At this point I have a pretty good idea of what the plot of the scenario is and how it’s going to function. The real troubling questions right now are how to deal with all the issues surrounding co-op itself. Primarily, making a game where large scale battles (4v4) and small scale (1v1) can co-exist in sane ways.

1. Scaling random battles

The current thought process is to make random encounters scale to the player party sized. So a party of 3 people will always be fighting groups of 3 monsters, part of 2 always fighting 2 monsters, etc. This should ideally create an effect of “Parties can move faster, but have to face riskier battles”.

But this effect is probably still a little too potent right now. A party of 4 people can effectively clear 4 tiles in 1 round, while a party of 1 person can only clear 1 tile in 1 round. This is quite troublesome since one of my goals with co-op is to create situations where people need to split up, but it’s hard to make that time efficient when a full party has such a major speed advantage. The other downside to scaling encounter size to parties means that players in parties will still be gaining the same amount of experience as  solo player would instead of gaining a reduced amount from the experience split.

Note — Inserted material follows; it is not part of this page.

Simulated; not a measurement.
{"material": "amorphous SiO₂/largely crystalline HfO₂ with an oxide layer of Al", "family": "dipole layers between amorphous silica and largely crystalline hafnia", "design": {"dopant": "Al", "codopant": null, "share": 50}, "added_cations_1e14_per_cm2": {"Al": 7.26}, "method": "Learned potentials made this structure. NEP89 quenched the two films, and PET-MAD relaxed them, and then, with every mass set to 25 u, melted the middle of the stack at 5000 K, held it at 3200 K for 4.5 ps, cooled it to 1400 K in 9 ps and then to 100 K, and relaxed it. r²SCAN at 500 eV (PAW, Γ point, dipole correction) then relaxed it for up to 12 steps, towards 0.12 eV/Å. Atoms tagged 0 stayed where the potentials put them, and those tagged 2 moved as one body. The undoped stacks' and crystalline oxides' values were calculated beforehand in the DFT code, with the same PAW files. A threshold shift is the vacuum step of a blank, which is the same stack with a layer of HfO₂, less this stack's.", "check_against_measurements": "This method missed its check: for six elements, differences between mean shifts were 0.32 V off, where 0.25 was allowed and predicting no change gives 0.44. That supports a large change's direction, and not its size. The other quantities are unchecked. Measured with Al alone, in other stacks: +40 mV for each 10¹⁴/cm² (Suarez-Segovia et al., IEEE Electron Device Letters), and +0.12 V for 0.56 nm of its oxide (Zheng et al., IEEE Transactions on Electron Devices, 2022).", "limits": "There is no silicon channel, gate metal or fixed charge, and the layer was put at the interface by hand. The potentials have no explicit long-range electrostatics. PET-MAD's energies favour large dipoles more than r²SCAN's do, so it probably exaggerates differences between layers. The slab's free faces can set its gap. The melt's height is fixed by an assumed volume for each oxide, which the added thickness mostly repeats.", "note": "This is one small glass. Its step scatters from glass to glass by 0.6 to 1.2 V, depending on the layer, so only the mean of many is a prediction. A state's shares are as the DFT code divides it among the atoms, and another division would give other shares.", "zero_of_the_shifts": "The blank only adds HfO₂ to HfO₂, which should shift nothing, yet its vacuum step lies 0.26 ± 0.05 V from that of the stack with no layer, for an unknown cause. So the zero of these shifts is unsure by about that much, and those from the blank were mostly more negative than the measured ones.", "threshold_shift_of_all_cells_V": {"mean": 0.183, "standard_error": 0.08, "cells": 128, "mean_from_the_stack_with_no_layer": 0.448}, "r2SCAN": {"vacuum_step_hafnia_less_silica_eV": -1.71, "slab_gap_eV": 4.027, "highest_filled_state_shares": {"O": 0.96, "Si": 0.02, "Hf": 0.01, "Al": 0.02}, "lowest_empty_state_shares": {"O": 0.42, "Si": 0.0, "Hf": 0.57, "Al": 0.01}, "threshold_shift_V": 0.122, "largest_force_left_eV_per_angstrom": 0.099, "dopants": {"Al": {"effective_coordination_number": 3.76, "oxygen_bond_angstrom": 1.778, "share_of_its_oxygens_on_Si": 0.28, "share_of_its_oxygens_on_Hf": 0.6}}, "Si_O_Si_bridges": 44, "oxygens_on_one_Si": 8, "O_O_bonds": 0}, "structure_from_the_learned_potentials": {"cell_angstrom": [10.5, 10.5, 28.0], "elements": "O Si O O Si O O O O O O O Si Si O O Si Si O O Si O O O O O O Si Si O Si Si O Si Si Si O Si O O O Si Si O O O O O Si Si O O Si Si O O O O O O Si O O O O Si O O O O Si O O O O Hf O O Hf O O O O O O O Hf O O O O O O Hf O O O O Hf O O O Hf Hf O O Hf Hf O O O O O O O O Hf O Hf O Hf Hf O Hf O Hf O Hf O Hf Hf O Hf O O Hf O Hf Hf O O Hf O Hf O O O Al O O O Al O O Al O O Al Al Al Al O Al O", "tags": "11101010001001110000010010011111101100010101111100010010000101001011001012222211221111222121212211221211112221111112122212222121211121212221121111111111111111111111", "positions_angstrom": [[4.922, 4.257, 9.942], [2.294, 7.641, 11.935], [0.663, 1.38, 13.429], [10.174, 3.996, 5.041], [7.594, 1.699, 11.243], [6.128, 1.006, 5.519], [7.942, 1.339, 9.627], [4.032, 7.667, 8.143], [0.287, 7.834, 7.357], [8.171, 8.088, 7.707], [3.614, 0.859, 11.835], [9.475, 1.37, 5.433], [5.433, 10.312, 6.414], [3.52, 3.674, 9.283], [9.963, 8.527, 9.668], [10.218, 10.109, 11.714], [9.619, 8.668, 8.107], [2.504, 10.096, 6.675], [2.319, 4.42, 5.42], [2.261, 8.677, 5.873], [0.765, 8.012, 5.813], [6.851, 7.168, 9.696], [1.303, 0.606, 6.302], [10.314, 9.224, 5.202], [8.462, 7.863, 11.654], [5.412, 8.695, 6.096], [7.575, 3.194, 5.343], [3.349, 4.901, 13.244], [4.133, 0.91, 10.323], [3.362, 2.031, 9.38], [6.993, 7.183, 11.29], [10.463, 1.251, 12.016], [10.184, 4.118, 9.612], [4.936, 7.294, 6.838], [5.75, 4.287, 11.36], [0.804, 3.747, 10.728], [6.409, 2.52, 7.646], [6.594, 1.3, 8.707], [6.242, 6.45, 7.286], [2.247, 4.218, 10.118], [8.523, 5.543, 8.265], [9.87, 8.595, 11.271], [10.264, 0.127, 6.086], [0.839, 2.12, 10.934], [0.438, 4.595, 12.033], [6.968, 0.511, 12.122], [6.665, 5.622, 11.715], [5.817, 7.933, 12.094], [9.132, 2.937, 5.75], [0.816, 5.0, 5.674], [6.099, 10.469, 7.896], [2.578, 8.042, 10.391], [6.217, 2.586, 6.02], [9.75, 4.507, 8.139], [2.74, 6.099, 12.196], [9.269, 3.171, 7.354], [0.504, 5.069, 7.272], [4.152, 6.164, 5.962], [0.719, 6.55, 5.109], [4.332, 9.836, 9.91], [3.755, 4.588, 6.193], [4.584, 4.165, 12.482], [2.544, 9.824, 8.267], [3.454, 4.271, 7.756], [0.56, 7.584, 12.0], [7.463, 6.754, 8.278], [6.835, 3.124, 11.47], [9.027, 1.966, 11.946], [3.888, 0.28, 6.273], [4.923, 3.544, 5.694], [3.388, 8.77, 9.174], [9.679, 10.195, 7.549], [3.345, 2.245, 16.981], [2.779, 2.452, 20.939], [0.054, 2.444, 21.133], [4.184, 7.693, 21.429], [2.812, 0.695, 22.89], [8.063, 0.696, 22.89], [10.057, 4.057, 17.452], [5.144, 0.164, 14.222], [0.047, 5.94, 21.138], [8.057, 4.195, 22.904], [1.575, 7.814, 19.096], [6.552, 3.851, 19.148], [3.801, 0.74, 19.4], [3.558, 6.468, 16.998], [9.43, 4.191, 21.429], [2.807, 4.192, 22.899], [0.373, 0.689, 22.948], [4.605, 8.219, 15.362], [2.771, 5.938, 20.942], [4.115, 5.964, 14.264], [8.021, 5.938, 20.943], [0.093, 7.666, 17.731], [8.03, 2.454, 20.943], [0.054, 9.439, 21.13], [6.912, 8.99, 17.221], [4.119, 7.672, 19.209], [1.521, 2.443, 22.521], [8.06, 7.691, 22.894], [9.253, 6.976, 16.298], [5.619, 7.698, 22.959], [8.167, 8.664, 15.792], [5.666, 7.344, 13.994], [2.435, 3.775, 13.952], [9.507, 9.624, 17.08], [4.183, 4.195, 21.428], [6.772, 2.446, 22.526], [5.3, 9.443, 21.137], [9.238, 7.924, 19.23], [9.479, 0.535, 19.305], [3.4, 4.223, 19.189], [0.86, 5.664, 17.717], [6.56, 6.579, 18.356], [6.011, 2.115, 16.235], [0.369, 7.692, 22.954], [5.25, 7.675, 17.419], [5.623, 0.695, 22.951], [9.435, 7.689, 21.426], [5.616, 4.195, 22.957], [2.881, 9.487, 18.813], [4.189, 0.696, 21.425], [2.808, 7.691, 22.896], [6.767, 5.944, 22.529], [5.304, 2.447, 21.136], [10.39, 1.027, 17.475], [5.297, 5.946, 21.142], [4.492, 0.895, 16.142], [2.778, 9.442, 20.94], [2.666, 6.048, 18.776], [2.664, 7.348, 15.305], [9.072, 4.626, 19.054], [1.52, 9.439, 22.521], [1.54, 8.428, 16.514], [8.03, 9.442, 20.941], [2.679, 2.349, 18.783], [0.366, 4.19, 22.955], [9.44, 0.691, 21.423], [6.77, 9.443, 22.523], [1.564, 0.345, 18.207], [7.98, 0.797, 15.059], [1.516, 5.939, 22.525], [0.684, 2.794, 18.504], [8.041, 9.699, 18.887], [4.288, 9.659, 17.377], [8.498, 4.099, 15.931], [9.061, 5.978, 13.709], [8.405, 5.729, 15.243], [0.441, 2.379, 16.002], [5.623, 1.453, 10.005], [1.278, 6.368, 14.388], [3.568, 0.02, 13.347], [8.592, 2.252, 17.611], [6.908, 6.693, 15.419], [7.709, 2.314, 16.008], [7.205, 8.913, 14.115], [6.796, 0.699, 19.046], [1.632, 2.262, 14.569], [7.371, 2.339, 19.143], [0.15, 5.928, 13.089], [6.872, 0.146, 13.79], [2.878, 8.683, 13.118], [7.392, 5.349, 19.245], [2.873, 0.93, 14.741]]}, "structure_after_r2SCAN": {"cell_angstrom": [10.5, 10.5, 28.0], "elements": "O Si O O Si O O O O O O O Si Si O O Si Si O O Si O O O O O O Si Si O Si Si O Si Si Si O Si O O O Si Si O O O O O Si Si O O Si Si O O O O O O Si O O O O Si O O O O Si O O O O Hf O O Hf O O O O O O O Hf O O O O O O Hf O O O O Hf O O O Hf Hf O O Hf Hf O O O O O O O O Hf O Hf O Hf Hf O Hf O Hf O Hf O Hf Hf O Hf O O Hf O Hf Hf O O Hf O Hf O O O Al O O O Al O O Al O O Al Al Al Al O Al O", "tags": "11101010001001110000010010011111101100010101111100010010000101001011001012222211221111222121212211221211112221111112122212222121211121212221121111111111111111111111", "positions_angstrom": [[4.925, 4.311, 9.937], [2.288, 7.64, 11.9], [0.669, 1.398, 13.388], [10.174, 3.996, 5.041], [7.611, 1.773, 11.205], [6.128, 1.006, 5.519], [7.952, 1.365, 9.606], [4.032, 7.667, 8.143], [0.287, 7.834, 7.357], [8.171, 8.088, 7.707], [3.589, 0.868, 11.796], [9.475, 1.37, 5.433], [5.433, 10.312, 6.414], [3.537, 3.688, 9.275], [9.968, 8.539, 9.663], [10.209, 10.117, 11.717], [9.619, 8.668, 8.107], [2.504, 10.096, 6.675], [2.319, 4.42, 5.42], [2.261, 8.677, 5.873], [0.765, 8.012, 5.813], [6.841, 7.119, 9.698], [1.303, 0.606, 6.302], [10.314, 9.224, 5.202], [8.448, 7.897, 11.631], [5.412, 8.695, 6.096], [7.575, 3.194, 5.343], [3.358, 4.911, 13.201], [4.143, 0.921, 10.297], [3.393, 2.044, 9.342], [6.97, 7.247, 11.275], [10.466, 1.264, 11.981], [10.188, 4.121, 9.612], [4.936, 7.294, 6.838], [5.741, 4.335, 11.356], [0.819, 3.73, 10.703], [6.409, 2.52, 7.646], [6.594, 1.3, 8.707], [6.242, 6.45, 7.286], [2.261, 4.21, 10.113], [8.523, 5.543, 8.265], [9.866, 8.61, 11.257], [10.264, 0.127, 6.086], [0.854, 2.098, 10.884], [0.469, 4.562, 12.024], [6.966, 0.61, 12.094], [6.549, 5.729, 11.832], [5.799, 8.076, 12.002], [9.132, 2.937, 5.75], [0.816, 5.0, 5.674], [6.099, 10.469, 7.896], [2.582, 8.065, 10.374], [6.217, 2.586, 6.02], [9.75, 4.507, 8.139], [2.754, 6.102, 12.138], [9.269, 3.171, 7.354], [0.504, 5.069, 7.272], [4.152, 6.164, 5.962], [0.719, 6.55, 5.109], [4.354, 9.848, 9.886], [3.755, 4.588, 6.193], [4.576, 4.119, 12.464], [2.544, 9.824, 8.267], [3.454, 4.271, 7.756], [0.559, 7.586, 11.955], [7.463, 6.754, 8.278], [6.901, 3.237, 11.396], [9.05, 2.014, 11.906], [3.888, 0.28, 6.273], [4.923, 3.544, 5.694], [3.402, 8.782, 9.162], [9.679, 10.195, 7.549], [3.316, 2.337, 16.827], [2.745, 2.504, 20.767], [0.019, 2.496, 20.962], [4.149, 7.745, 21.258], [2.777, 0.747, 22.718], [8.029, 0.748, 22.719], [10.067, 4.104, 17.308], [5.15, 0.222, 14.167], [0.013, 5.992, 20.966], [8.023, 4.246, 22.733], [1.552, 7.837, 18.987], [6.53, 3.926, 18.993], [3.762, 0.787, 19.226], [3.574, 6.512, 16.857], [9.396, 4.242, 21.258], [2.773, 4.244, 22.728], [0.338, 0.741, 22.777], [4.625, 8.256, 15.228], [2.737, 5.99, 20.77], [4.13, 5.992, 14.185], [7.986, 5.99, 20.772], [0.097, 7.702, 17.618], [7.996, 2.506, 20.772], [0.02, 9.49, 20.959], [6.921, 9.028, 17.052], [4.1, 7.74, 19.052], [1.487, 2.495, 22.35], [8.026, 7.743, 22.723], [9.269, 6.927, 16.21], [5.585, 7.75, 22.787], [8.195, 8.627, 15.664], [5.675, 7.363, 13.867], [2.438, 3.808, 13.929], [9.522, 9.623, 16.921], [4.149, 4.246, 21.257], [6.738, 2.498, 22.354], [5.266, 9.495, 20.966], [9.213, 7.967, 19.08], [9.464, 0.563, 19.134], [3.392, 4.266, 19.041], [0.878, 5.695, 17.596], [6.562, 6.673, 18.235], [6.007, 2.215, 16.129], [0.335, 7.744, 22.782], [5.236, 7.741, 17.28], [5.589, 0.746, 22.78], [9.401, 7.741, 21.255], [5.582, 4.246, 22.786], [2.841, 9.534, 18.627], [4.155, 0.748, 21.254], [2.774, 7.743, 22.725], [6.733, 5.996, 22.358], [5.27, 2.499, 20.965], [10.351, 1.064, 17.316], [5.262, 5.998, 20.971], [4.506, 0.981, 16.05], [2.744, 9.494, 20.769], [2.667, 6.087, 18.614], [2.678, 7.416, 15.186], [9.065, 4.677, 18.91], [1.486, 9.491, 22.35], [1.596, 8.484, 16.45], [7.996, 9.494, 20.77], [2.642, 2.396, 18.622], [0.332, 4.242, 22.784], [9.406, 0.743, 21.252], [6.736, 9.495, 22.352], [1.542, 0.402, 18.017], [8.004, 0.895, 14.957], [1.482, 5.99, 22.354], [0.651, 2.831, 18.369], [8.012, 9.745, 18.72], [4.292, 9.719, 17.236], [8.494, 4.116, 15.79], [9.074, 6.014, 13.598], [8.403, 5.733, 15.117], [0.418, 2.464, 15.889], [5.637, 1.479, 10.012], [1.273, 6.421, 14.316], [3.577, 0.041, 13.305], [8.573, 2.311, 17.496], [6.932, 6.72, 15.282], [7.704, 2.39, 15.887], [7.193, 8.971, 14.036], [6.783, 0.751, 18.897], [1.642, 2.293, 14.517], [7.329, 2.404, 18.972], [0.173, 5.93, 13.021], [6.88, 0.213, 13.748], [2.866, 8.686, 13.086], [7.388, 5.411, 19.076], [2.863, 0.942, 14.679]]}, "run_times": ["melt and quench of 2 cells with the learned potential PET-MAD, 64 runs (164 atoms): 2,243 to 5,578 s each on 4 vCPUs (AMD EPYC, Intel Xeon).", "r²SCAN relaxation, 128 runs (164 atoms): 92 to 671 s each on 16 vCPUs (AMD EPYC, Intel Xeon).", "HSE06 single point, 4 runs (164 atoms): 344 to 856 s each on 16 vCPUs (AMD EPYC, Intel Xeon)."]}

So unless large group monsters are ridiculously risky, players still have far too big of an advantage when in a party. And we really don’t want large group monsters -that- risky since grouping should be a common occurrence in co-op.

2. Dealing with Focus Fire

A 4v4 battle introduces a big problem with focus fire. If you can freely target any character on the battlefield, then it’s entirely possible for the monsters to just focus fire a low hp target such as a mage and kill them in a single turn. You need some kind of target limiting mechanism to make this a little more strategic.

The traditional way for a turn based RPG to handle this sort of thing is to just introduce front and back rows. Only front rows can be damaged or deal damage with physical attacks, while ranged attacks can hit both rows. (In some variations the front/back row thing ends up just being a defense bonus instead of completely disabling targeting). There’s a lot of problems with using this solution directly though: our art isn’t really set up for it (though we can cheat by using offsets to imply it), it requires players to set up their rows every time they form a party, it’s very much built around heavily defined roles in combat which becomes difficult to support in a game where 4v4 and 1v1 battles are expected to co-exist, etc.

Alternately we could adopt a threat system that has become common place in real time RPGs (I’m actually not sure a turn based positionless RPG has ever used this type of system?). While typically a strictly AI system, I’d probably make it equally relevant in PVP (since this system is used largely in real time RPGs they usually substitute threat for position and being a nuisance, but since we have no positions the threat system would continue to act as a substitute). Lots of ways to build this- either only high threat sources can be targeted, or having low threat grants a heavy defense bonus. Makes more sense with our visuals. Potentially injects a lot of strategy into a game that is relatively low on that right now.

3. Dealing with Damage

Of course even when we implement one of the above systems to cope with focus fire, we still have problems going between 1v1 and 4v4. If we build a tank designed around withstanding the focus fire of 4 other characters, then they’ll be practically invincible in 1v1 (albeit take more turns to kill their enemy, and have a bunch of threat management abilities that are now useless in 1v1). In theory we could do stuff like multiply damage output by 4 for 1v1 to make up for it, but that doesn’t seem right. It’s something I need to think about. It’s a problem that MMOs encounter a lot when dealing with solo vs grouped content, and it usually results in solo content being extremely boring since enemies have to be flatlined to be defeatable by all roles. The solution may be to just have specialized classes exclusive to co-op (and expecting everyone in co-op to always be in a party of at least 2), while making everyone more of a generalist in PVP.